(Task requirements)
Of the entries below, return only those lines from the line with "of the gas-phase" to the line with "with one Br", exactly, both included.

(Excerpted records)

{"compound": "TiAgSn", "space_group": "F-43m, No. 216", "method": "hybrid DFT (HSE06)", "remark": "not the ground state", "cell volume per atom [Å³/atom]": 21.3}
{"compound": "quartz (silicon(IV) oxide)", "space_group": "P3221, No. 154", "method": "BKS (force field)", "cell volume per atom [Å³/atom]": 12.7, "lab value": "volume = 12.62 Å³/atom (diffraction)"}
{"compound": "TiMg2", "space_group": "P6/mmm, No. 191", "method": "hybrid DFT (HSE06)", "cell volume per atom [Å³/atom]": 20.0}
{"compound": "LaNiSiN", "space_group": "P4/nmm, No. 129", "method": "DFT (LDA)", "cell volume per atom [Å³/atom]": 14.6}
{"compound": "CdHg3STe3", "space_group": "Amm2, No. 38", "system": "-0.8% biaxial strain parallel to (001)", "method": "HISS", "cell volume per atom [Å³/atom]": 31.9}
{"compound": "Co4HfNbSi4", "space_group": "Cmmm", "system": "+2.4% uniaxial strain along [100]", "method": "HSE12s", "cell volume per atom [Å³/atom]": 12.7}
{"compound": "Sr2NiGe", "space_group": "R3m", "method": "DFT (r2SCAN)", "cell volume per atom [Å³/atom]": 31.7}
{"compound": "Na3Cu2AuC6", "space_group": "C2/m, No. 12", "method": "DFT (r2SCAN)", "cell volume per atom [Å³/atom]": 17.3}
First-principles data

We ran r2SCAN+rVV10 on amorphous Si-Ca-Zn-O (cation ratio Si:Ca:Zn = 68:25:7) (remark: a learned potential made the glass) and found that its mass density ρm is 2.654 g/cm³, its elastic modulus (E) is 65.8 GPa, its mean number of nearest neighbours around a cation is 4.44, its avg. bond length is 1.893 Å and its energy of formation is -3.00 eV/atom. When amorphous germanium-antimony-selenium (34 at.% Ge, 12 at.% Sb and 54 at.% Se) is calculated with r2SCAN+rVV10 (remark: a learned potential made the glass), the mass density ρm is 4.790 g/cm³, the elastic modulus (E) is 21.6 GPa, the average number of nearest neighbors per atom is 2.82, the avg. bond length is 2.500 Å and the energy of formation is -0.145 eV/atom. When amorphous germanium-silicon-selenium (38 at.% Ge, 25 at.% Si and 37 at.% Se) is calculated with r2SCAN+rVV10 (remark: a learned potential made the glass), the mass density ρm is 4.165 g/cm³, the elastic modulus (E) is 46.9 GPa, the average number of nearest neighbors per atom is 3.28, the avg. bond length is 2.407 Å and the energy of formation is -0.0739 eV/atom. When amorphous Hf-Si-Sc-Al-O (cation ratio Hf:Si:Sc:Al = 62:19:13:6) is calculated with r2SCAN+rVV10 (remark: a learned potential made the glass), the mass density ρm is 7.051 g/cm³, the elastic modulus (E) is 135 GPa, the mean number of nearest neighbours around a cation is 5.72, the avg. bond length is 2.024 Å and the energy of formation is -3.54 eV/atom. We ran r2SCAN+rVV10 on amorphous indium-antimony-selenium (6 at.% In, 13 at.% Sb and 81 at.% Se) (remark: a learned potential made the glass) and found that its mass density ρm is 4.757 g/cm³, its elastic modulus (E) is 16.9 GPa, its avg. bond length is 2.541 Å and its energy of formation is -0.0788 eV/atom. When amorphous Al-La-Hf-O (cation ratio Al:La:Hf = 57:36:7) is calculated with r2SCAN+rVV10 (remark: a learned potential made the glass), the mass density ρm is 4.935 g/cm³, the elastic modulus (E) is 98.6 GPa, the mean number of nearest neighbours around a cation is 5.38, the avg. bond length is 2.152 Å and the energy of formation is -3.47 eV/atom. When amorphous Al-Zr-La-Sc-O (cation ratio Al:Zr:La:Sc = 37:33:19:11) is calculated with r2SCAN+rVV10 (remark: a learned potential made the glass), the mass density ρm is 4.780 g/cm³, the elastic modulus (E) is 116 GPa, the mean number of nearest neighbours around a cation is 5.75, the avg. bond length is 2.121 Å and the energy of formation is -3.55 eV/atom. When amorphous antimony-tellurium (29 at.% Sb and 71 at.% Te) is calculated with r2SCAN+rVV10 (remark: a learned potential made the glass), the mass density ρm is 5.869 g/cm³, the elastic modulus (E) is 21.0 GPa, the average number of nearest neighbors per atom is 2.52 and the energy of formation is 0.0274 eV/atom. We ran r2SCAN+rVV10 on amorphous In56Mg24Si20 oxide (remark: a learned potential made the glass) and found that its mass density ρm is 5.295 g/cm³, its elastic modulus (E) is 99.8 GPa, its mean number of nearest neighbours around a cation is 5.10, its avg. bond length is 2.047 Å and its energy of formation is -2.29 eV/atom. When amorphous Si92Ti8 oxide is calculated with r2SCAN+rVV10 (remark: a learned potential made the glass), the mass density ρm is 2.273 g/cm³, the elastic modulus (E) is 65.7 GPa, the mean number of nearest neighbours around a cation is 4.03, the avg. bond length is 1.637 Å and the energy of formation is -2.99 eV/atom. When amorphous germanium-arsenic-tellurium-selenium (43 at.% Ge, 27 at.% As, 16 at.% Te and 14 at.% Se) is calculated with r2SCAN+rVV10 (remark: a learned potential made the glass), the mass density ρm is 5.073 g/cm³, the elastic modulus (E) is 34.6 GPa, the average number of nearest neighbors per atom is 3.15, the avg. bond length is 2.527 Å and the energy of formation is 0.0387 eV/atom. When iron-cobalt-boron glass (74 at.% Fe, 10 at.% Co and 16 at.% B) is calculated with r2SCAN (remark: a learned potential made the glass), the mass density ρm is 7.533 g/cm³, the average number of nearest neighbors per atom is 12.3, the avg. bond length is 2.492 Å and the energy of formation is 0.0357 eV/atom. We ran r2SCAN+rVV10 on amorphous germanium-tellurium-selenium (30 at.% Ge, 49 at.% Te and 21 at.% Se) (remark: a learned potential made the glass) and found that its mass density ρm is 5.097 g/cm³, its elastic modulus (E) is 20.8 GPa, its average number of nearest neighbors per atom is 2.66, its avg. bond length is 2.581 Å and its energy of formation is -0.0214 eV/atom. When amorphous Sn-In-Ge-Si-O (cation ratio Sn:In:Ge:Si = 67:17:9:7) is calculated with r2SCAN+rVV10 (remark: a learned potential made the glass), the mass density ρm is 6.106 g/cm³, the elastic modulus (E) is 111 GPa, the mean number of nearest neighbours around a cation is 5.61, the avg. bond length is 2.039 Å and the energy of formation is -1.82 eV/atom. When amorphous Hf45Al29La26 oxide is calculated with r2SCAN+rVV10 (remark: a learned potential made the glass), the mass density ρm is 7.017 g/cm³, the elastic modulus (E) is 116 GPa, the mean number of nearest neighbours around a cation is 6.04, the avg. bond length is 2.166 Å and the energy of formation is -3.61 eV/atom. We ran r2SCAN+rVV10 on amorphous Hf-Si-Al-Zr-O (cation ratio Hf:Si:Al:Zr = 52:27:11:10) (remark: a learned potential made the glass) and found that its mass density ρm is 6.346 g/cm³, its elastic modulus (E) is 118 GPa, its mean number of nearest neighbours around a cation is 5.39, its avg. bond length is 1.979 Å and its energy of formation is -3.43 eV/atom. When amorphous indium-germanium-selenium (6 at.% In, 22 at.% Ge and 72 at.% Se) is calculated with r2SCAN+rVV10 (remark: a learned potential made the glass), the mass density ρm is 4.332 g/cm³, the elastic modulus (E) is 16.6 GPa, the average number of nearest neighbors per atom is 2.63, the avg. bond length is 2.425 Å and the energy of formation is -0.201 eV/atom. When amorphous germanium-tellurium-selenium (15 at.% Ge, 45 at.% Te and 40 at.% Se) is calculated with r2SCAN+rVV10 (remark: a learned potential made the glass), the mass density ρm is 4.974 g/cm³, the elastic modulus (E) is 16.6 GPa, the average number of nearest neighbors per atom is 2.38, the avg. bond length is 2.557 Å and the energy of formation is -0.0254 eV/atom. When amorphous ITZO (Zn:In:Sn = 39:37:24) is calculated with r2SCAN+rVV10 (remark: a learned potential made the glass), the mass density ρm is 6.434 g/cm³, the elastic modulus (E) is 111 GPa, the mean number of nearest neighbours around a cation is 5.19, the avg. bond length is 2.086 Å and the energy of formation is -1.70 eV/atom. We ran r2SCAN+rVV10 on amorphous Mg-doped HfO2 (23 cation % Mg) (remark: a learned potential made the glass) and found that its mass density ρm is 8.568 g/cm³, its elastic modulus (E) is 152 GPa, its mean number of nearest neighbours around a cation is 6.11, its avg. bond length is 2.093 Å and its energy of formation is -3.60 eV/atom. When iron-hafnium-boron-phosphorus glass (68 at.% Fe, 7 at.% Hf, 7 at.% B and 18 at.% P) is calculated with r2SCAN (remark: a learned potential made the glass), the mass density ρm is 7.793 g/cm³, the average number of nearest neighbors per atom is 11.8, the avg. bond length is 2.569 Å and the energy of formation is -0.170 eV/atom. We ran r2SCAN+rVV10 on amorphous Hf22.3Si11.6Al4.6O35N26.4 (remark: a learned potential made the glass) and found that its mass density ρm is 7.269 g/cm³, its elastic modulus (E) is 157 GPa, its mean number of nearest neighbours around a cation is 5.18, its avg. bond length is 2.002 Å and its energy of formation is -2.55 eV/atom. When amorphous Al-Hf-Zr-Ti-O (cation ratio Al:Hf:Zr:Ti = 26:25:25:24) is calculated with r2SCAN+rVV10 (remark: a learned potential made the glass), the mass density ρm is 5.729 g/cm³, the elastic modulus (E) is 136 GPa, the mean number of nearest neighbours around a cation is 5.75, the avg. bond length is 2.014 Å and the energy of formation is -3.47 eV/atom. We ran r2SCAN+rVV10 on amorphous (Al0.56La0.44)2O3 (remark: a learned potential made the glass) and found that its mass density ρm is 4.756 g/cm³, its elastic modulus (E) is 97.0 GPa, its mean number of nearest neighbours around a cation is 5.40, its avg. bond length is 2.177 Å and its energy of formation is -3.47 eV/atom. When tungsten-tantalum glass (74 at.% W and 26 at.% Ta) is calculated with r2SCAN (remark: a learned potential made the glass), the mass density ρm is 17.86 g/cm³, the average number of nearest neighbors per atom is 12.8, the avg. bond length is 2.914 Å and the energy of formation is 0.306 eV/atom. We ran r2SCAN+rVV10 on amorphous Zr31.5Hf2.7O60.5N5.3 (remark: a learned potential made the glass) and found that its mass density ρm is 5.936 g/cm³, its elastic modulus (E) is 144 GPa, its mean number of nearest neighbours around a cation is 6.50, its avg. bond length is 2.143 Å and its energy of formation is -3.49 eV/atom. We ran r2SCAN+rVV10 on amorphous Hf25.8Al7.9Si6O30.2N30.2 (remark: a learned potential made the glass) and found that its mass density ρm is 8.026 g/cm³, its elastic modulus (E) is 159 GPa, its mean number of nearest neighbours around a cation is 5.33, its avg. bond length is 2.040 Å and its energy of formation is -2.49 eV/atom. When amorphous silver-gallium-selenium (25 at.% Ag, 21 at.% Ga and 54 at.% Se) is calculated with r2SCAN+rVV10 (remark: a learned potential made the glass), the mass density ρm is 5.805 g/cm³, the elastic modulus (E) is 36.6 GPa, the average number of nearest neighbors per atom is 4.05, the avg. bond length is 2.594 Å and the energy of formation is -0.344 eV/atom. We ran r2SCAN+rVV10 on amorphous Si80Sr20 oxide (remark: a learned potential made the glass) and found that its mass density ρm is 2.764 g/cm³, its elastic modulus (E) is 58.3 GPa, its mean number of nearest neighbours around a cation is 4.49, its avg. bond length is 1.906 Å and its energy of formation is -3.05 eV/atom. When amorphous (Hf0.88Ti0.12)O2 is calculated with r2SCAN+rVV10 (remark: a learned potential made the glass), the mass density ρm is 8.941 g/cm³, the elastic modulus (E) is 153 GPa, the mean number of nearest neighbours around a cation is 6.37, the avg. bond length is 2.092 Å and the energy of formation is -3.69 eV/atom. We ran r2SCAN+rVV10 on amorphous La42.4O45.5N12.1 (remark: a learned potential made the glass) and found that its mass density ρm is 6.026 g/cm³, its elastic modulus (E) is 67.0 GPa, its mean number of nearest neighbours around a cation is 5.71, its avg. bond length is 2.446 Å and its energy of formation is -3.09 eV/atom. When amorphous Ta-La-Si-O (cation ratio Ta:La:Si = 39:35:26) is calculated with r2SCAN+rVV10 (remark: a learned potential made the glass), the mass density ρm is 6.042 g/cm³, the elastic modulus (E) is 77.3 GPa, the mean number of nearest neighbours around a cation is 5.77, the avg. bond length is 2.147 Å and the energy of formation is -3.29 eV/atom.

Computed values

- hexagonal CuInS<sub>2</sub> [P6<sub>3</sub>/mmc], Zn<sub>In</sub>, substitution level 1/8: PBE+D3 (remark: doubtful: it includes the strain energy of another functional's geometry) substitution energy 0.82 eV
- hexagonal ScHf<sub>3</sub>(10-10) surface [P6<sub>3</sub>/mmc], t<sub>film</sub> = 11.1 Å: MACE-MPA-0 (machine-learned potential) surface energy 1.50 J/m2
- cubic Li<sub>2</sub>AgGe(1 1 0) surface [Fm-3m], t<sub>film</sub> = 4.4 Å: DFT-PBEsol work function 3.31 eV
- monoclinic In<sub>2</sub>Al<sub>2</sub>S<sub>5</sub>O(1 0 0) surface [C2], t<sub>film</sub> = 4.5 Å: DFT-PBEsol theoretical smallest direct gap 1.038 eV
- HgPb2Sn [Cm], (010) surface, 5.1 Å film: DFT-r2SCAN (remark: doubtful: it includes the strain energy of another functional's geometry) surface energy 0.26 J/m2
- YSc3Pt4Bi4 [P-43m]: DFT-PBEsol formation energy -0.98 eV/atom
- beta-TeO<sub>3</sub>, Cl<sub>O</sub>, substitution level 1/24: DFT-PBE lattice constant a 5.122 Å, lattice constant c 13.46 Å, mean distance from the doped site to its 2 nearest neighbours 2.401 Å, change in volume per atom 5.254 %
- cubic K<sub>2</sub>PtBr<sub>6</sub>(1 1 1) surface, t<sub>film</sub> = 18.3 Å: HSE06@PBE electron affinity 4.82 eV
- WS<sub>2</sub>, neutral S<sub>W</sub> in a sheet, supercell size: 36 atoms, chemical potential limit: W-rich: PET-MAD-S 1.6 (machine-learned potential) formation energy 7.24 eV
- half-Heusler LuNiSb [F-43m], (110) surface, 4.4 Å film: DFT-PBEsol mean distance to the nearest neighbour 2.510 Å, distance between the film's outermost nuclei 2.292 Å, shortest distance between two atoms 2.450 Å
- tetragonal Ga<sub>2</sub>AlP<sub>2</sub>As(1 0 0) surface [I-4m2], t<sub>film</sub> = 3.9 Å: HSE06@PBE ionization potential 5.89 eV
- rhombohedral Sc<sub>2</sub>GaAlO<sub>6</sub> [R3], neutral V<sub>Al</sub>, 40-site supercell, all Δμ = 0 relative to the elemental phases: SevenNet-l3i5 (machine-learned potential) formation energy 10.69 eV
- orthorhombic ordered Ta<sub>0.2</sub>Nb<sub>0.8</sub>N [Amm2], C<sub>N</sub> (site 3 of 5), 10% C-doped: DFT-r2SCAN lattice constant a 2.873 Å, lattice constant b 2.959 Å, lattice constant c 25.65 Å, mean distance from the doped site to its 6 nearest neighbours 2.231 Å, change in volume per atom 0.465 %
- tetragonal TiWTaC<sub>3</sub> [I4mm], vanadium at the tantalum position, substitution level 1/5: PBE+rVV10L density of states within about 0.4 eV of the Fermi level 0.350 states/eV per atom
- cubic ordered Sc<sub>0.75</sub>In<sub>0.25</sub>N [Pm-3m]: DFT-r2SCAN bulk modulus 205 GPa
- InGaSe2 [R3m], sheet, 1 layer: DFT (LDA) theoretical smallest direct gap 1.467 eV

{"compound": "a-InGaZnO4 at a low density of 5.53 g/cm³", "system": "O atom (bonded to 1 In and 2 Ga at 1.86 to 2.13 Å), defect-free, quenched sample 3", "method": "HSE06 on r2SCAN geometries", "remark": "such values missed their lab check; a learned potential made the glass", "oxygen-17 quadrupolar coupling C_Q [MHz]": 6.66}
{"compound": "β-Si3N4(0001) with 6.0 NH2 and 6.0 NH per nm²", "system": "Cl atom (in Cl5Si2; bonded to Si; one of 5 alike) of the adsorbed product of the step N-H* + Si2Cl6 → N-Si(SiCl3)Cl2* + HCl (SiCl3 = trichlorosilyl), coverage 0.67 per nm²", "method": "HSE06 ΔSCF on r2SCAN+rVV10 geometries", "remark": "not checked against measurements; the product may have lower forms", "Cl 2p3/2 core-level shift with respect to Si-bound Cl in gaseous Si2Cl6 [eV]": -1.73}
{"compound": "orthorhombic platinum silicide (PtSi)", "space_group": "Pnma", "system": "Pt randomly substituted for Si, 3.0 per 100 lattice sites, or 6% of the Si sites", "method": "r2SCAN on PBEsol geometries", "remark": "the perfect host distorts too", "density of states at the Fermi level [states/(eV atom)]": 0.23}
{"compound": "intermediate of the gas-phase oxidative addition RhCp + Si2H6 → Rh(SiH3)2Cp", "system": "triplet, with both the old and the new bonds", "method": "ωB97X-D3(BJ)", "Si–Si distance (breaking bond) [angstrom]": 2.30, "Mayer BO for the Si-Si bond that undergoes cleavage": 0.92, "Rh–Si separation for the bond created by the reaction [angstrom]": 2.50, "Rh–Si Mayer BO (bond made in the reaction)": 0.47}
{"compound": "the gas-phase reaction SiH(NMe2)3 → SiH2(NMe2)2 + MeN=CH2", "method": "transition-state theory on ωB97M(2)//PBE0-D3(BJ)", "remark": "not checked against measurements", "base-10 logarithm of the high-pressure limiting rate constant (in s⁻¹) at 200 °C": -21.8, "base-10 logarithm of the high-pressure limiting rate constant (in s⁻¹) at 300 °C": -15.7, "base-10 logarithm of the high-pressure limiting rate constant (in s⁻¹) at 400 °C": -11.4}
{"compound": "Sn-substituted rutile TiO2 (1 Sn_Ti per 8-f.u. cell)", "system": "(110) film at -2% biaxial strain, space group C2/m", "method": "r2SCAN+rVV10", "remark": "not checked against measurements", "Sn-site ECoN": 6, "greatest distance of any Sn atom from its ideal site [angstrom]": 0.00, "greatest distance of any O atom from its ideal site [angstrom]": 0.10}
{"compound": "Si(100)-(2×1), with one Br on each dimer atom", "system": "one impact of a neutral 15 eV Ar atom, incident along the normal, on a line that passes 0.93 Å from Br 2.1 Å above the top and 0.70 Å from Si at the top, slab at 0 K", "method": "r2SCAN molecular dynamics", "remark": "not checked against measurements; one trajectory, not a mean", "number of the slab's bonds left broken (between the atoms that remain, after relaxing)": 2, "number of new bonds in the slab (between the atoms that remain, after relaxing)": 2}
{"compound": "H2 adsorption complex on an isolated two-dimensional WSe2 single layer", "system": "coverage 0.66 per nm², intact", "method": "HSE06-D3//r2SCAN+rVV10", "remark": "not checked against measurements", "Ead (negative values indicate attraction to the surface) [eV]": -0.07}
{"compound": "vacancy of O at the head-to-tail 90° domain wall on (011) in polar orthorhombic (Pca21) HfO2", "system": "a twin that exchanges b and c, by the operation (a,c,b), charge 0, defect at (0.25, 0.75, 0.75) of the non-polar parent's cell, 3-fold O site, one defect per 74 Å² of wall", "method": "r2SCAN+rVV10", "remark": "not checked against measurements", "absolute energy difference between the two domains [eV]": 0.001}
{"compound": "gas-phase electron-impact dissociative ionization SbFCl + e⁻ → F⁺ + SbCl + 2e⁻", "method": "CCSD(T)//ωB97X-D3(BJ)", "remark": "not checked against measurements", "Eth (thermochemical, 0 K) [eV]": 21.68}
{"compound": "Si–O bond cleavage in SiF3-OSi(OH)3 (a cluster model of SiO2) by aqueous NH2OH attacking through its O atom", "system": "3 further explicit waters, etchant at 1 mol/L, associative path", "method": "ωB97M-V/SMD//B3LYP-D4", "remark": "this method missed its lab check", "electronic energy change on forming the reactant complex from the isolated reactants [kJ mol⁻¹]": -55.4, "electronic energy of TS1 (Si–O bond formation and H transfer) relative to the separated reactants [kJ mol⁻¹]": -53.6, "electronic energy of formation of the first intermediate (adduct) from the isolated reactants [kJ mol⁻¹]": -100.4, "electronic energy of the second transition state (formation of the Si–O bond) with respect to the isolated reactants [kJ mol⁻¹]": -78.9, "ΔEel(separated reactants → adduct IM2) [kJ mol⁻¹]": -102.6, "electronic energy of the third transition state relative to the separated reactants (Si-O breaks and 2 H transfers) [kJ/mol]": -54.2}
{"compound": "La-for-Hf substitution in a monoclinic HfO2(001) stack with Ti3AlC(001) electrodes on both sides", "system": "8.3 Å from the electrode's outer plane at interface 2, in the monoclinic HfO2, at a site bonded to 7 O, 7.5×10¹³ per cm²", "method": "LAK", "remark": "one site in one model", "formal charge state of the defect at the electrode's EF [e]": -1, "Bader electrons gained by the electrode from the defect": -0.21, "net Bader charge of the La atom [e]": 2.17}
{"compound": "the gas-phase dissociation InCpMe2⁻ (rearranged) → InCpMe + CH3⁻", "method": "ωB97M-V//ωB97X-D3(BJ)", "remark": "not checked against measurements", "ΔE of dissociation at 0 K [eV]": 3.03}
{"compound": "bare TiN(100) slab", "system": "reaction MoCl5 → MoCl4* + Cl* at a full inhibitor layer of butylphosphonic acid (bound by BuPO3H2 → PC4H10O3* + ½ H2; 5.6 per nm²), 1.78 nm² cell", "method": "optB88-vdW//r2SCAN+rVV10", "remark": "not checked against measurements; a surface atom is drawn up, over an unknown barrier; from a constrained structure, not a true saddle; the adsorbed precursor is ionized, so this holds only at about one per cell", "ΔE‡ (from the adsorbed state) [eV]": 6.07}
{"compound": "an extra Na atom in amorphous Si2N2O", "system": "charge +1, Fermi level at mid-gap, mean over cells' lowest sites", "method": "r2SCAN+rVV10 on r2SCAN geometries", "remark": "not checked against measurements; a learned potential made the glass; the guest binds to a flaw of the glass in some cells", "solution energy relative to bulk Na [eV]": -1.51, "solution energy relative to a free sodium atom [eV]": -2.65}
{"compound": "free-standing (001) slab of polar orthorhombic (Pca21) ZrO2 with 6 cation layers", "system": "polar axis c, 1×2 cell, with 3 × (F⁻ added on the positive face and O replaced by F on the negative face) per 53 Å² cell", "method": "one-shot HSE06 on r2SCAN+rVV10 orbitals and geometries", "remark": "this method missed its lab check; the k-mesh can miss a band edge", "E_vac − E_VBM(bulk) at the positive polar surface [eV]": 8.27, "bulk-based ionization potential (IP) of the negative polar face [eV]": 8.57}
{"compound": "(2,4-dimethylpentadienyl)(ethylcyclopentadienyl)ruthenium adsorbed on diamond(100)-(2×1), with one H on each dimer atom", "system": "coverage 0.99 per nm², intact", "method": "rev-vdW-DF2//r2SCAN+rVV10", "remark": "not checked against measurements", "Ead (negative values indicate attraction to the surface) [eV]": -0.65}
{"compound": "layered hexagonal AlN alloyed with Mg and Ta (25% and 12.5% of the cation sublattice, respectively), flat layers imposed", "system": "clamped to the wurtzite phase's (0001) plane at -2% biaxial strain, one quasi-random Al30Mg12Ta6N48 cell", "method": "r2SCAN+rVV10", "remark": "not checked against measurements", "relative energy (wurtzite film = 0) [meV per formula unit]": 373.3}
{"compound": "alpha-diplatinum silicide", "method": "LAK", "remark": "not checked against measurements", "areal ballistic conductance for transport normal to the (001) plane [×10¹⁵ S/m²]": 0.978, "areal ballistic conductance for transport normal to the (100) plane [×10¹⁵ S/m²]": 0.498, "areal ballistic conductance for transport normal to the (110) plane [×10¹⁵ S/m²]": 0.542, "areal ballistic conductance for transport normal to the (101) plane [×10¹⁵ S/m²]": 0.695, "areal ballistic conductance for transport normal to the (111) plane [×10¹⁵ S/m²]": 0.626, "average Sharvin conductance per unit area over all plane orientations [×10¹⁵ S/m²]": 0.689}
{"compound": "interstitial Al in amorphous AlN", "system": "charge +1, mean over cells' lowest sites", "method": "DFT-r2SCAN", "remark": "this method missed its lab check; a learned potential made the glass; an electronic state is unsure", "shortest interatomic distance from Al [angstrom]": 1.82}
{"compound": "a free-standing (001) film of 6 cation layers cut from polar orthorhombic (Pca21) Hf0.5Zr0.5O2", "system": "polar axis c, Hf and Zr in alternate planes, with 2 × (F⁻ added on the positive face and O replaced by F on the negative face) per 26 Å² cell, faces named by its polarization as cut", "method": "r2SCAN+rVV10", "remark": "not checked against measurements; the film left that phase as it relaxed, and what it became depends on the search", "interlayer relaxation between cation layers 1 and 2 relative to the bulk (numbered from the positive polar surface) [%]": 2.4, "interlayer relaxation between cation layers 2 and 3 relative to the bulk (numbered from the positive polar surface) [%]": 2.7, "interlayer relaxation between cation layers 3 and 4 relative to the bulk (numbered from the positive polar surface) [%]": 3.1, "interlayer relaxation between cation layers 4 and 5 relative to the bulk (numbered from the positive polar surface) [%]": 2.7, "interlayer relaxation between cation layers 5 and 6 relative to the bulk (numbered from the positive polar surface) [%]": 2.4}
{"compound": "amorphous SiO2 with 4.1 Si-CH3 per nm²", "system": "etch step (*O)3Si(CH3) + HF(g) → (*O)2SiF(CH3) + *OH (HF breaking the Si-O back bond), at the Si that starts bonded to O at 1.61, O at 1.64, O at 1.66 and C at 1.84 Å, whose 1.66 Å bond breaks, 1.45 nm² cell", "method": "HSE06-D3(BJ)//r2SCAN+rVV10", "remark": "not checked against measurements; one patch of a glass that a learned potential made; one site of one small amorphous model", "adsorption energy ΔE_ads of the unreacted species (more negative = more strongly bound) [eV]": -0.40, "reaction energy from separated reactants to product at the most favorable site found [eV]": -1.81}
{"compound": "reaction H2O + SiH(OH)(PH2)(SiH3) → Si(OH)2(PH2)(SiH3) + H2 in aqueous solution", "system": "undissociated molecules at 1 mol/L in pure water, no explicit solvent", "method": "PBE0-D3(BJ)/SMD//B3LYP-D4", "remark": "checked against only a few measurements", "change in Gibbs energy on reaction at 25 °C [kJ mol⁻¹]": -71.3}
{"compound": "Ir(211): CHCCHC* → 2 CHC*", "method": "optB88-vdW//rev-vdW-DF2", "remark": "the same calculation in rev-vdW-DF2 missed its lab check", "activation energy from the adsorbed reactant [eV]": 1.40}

(Response area)
{"compound": "intermediate of the gas-phase oxidative addition RhCp + Si2H6 → Rh(SiH3)2Cp", "system": "triplet, with both the old and the new bonds", "method": "ωB97X-D3(BJ)", "Si–Si distance (breaking bond) [angstrom]": 2.30, "Mayer BO for the Si-Si bond that undergoes cleavage": 0.92, "Rh–Si separation for the bond created by the reaction [angstrom]": 2.50, "Rh–Si Mayer BO (bond made in the reaction)": 0.47}
{"compound": "the gas-phase reaction SiH(NMe2)3 → SiH2(NMe2)2 + MeN=CH2", "method": "transition-state theory on ωB97M(2)//PBE0-D3(BJ)", "remark": "not checked against measurements", "base-10 logarithm of the high-pressure limiting rate constant (in s⁻¹) at 200 °C": -21.8, "base-10 logarithm of the high-pressure limiting rate constant (in s⁻¹) at 300 °C": -15.7, "base-10 logarithm of the high-pressure limiting rate constant (in s⁻¹) at 400 °C": -11.4}
{"compound": "Sn-substituted rutile TiO2 (1 Sn_Ti per 8-f.u. cell)", "system": "(110) film at -2% biaxial strain, space group C2/m", "method": "r2SCAN+rVV10", "remark": "not checked against measurements", "Sn-site ECoN": 6, "greatest distance of any Sn atom from its ideal site [angstrom]": 0.00, "greatest distance of any O atom from its ideal site [angstrom]": 0.10}
{"compound": "Si(100)-(2×1), with one Br on each dimer atom", "system": "one impact of a neutral 15 eV Ar atom, incident along the normal, on a line that passes 0.93 Å from Br 2.1 Å above the top and 0.70 Å from Si at the top, slab at 0 K", "method": "r2SCAN molecular dynamics", "remark": "not checked against measurements; one trajectory, not a mean", "number of the slab's bonds left broken (between the atoms that remain, after relaxing)": 2, "number of new bonds in the slab (between the atoms that remain, after relaxing)": 2}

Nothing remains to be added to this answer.